WISE: I think that doing those children's stories is going to be a kind of an evaluation, I think that'll be good. And just having them practice like to change things from English into ASL, ASL into English would be a kind of assessment.
HUDGINS: She is taking the course planning one day at a time to ensure important aspects of ASL are understood by her students.
WISE: Deaf people have a lot of expression and we'd like to see a lot of expression on your face. And it can be quite overwhelming for hearing people.
HUDGINS: And to help her students with the learning process, she wants to take her class to Gallaudet University in Washington, D.C.
WISE: It's actually the first college, the only college, that was set up for the deaf in the whole world. The first one.
HUDGINS: In fact, it is where Reba graduated in 1973.
WISE: It was just a deaf school. But people are becoming more accepting and deaf are getting out in the community and now they have some hearing people in that school.
HUDGINS: And now, as a part-time professor at the University of Richmond, she is hopeful about the evolution of the program.
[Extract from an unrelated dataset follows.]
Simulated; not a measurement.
{"formula": "La2ScRhO6", "space_group": "P2_1/c", "property": "electric field gradients and quadrupole couplings", "method": {"name": "r²SCAN", "program": "dft", "known_error": "In our tests on 74 crystals, 83 quadrupole couplings of various elements lay typically 10% from the measured ones, and within 25% four times in five, though small ones can be far off."}, "notes": ["The gradients are for atoms at rest. Vzz is the tensor's principal value of largest size. A coupling is the size of eQVzz/h, for the isotope's tabulated quadrupole moment Q (Stone, IAEA, INDC(NDS)-0833, 2021). A site's number counts its element's sites in the structure's order.", "The remaining notes are on the crystal's structure and ground state.", "In our tests on compounds of Rh, Ir, Pd, Pt or Au with oxygen or a halogen, the gap in r²SCAN was typically 30 to 50% narrower than HSE06's, which may itself be too wide."], "values": {"sites": {"La": {"Vzz_1e21_V_per_m2": -11.5, "asymmetry": 0.31, "isotope": "139La", "quadrupole_coupling_size_MHz": 57.5, "highest_NQR_line_MHz": 12.2}, "Sc": {"Vzz_1e21_V_per_m2": -0.32, "asymmetry": 0.63, "Vzz_axis": "at 23° to its shortest bond (to O)", "isotope": "45Sc", "quadrupole_coupling_size_MHz": 1.68, "highest_NQR_line_MHz": 0.346}, "Rh": {"Vzz_1e21_V_per_m2": 1.19, "asymmetry": 0.77}, "O1": {"Vzz_1e21_V_per_m2": 6.82, "asymmetry": 0.21, "isotope": "17O", "quadrupole_coupling_size_MHz": 4.22, "highest_NQR_line_MHz": 1.26}, "O2": {"Vzz_1e21_V_per_m2": 6.7, "asymmetry": 0.39, "isotope": "17O", "quadrupole_coupling_size_MHz": 4.15, "highest_NQR_line_MHz": 1.21}, "O3": {"Vzz_1e21_V_per_m2": 6.68, "asymmetry": 0.42, "isotope": "17O", "quadrupole_coupling_size_MHz": 4.14, "highest_NQR_line_MHz": 1.2}}}, "structure": {"cell": {"a": 5.618, "b": 5.716, "c": 9.741, "beta": 124.95}, "sites": [["La", "4e", 0.2611, 0.0455, 0.7507], ["Sc", "2a", 0, 0, 0], ["Rh", "2d", 0.5, 0, 0.5], ["O", "4e", 0.1636, 0.0239, 0.2518], ["O", "4e", 0.255, 0.7062, 0.0472], ["O", "4e", 0.3422, 0.2083, 0.0461]], "relaxed_in": "r²SCAN", "starting_structure": "a guess, made by putting other elements into another crystal's structure, and relaxing or resizing it with learned potentials"}, "ground_state": {"method": "r²SCAN", "program": "dft", "energy_above_hull_meV_per_atom": 0, "magnetic_order": "none"}, "run_times": {"this_property": ["r²SCAN single point with electric field gradients (20 atoms, 150 k-points): 10 s on 16 vCPUs (AMD EPYC)."]}}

WISE: I would love it if we could even have an interpreter program here one day to focus on that aspect of ASL as a language. Of course, I would not teach the interpreter program myself. I’d prefer that someone who's actually had experience as an interpreter would teach interpreting. It's this whole separate thing that's different.
HUDGINS: With the success of this course, Reba hopes it will lead to a more developed program at the University of Richmond. She aspires for it to be offered as a major or minor, giving it an overdue opportunity to be recognized alongside the other department languages.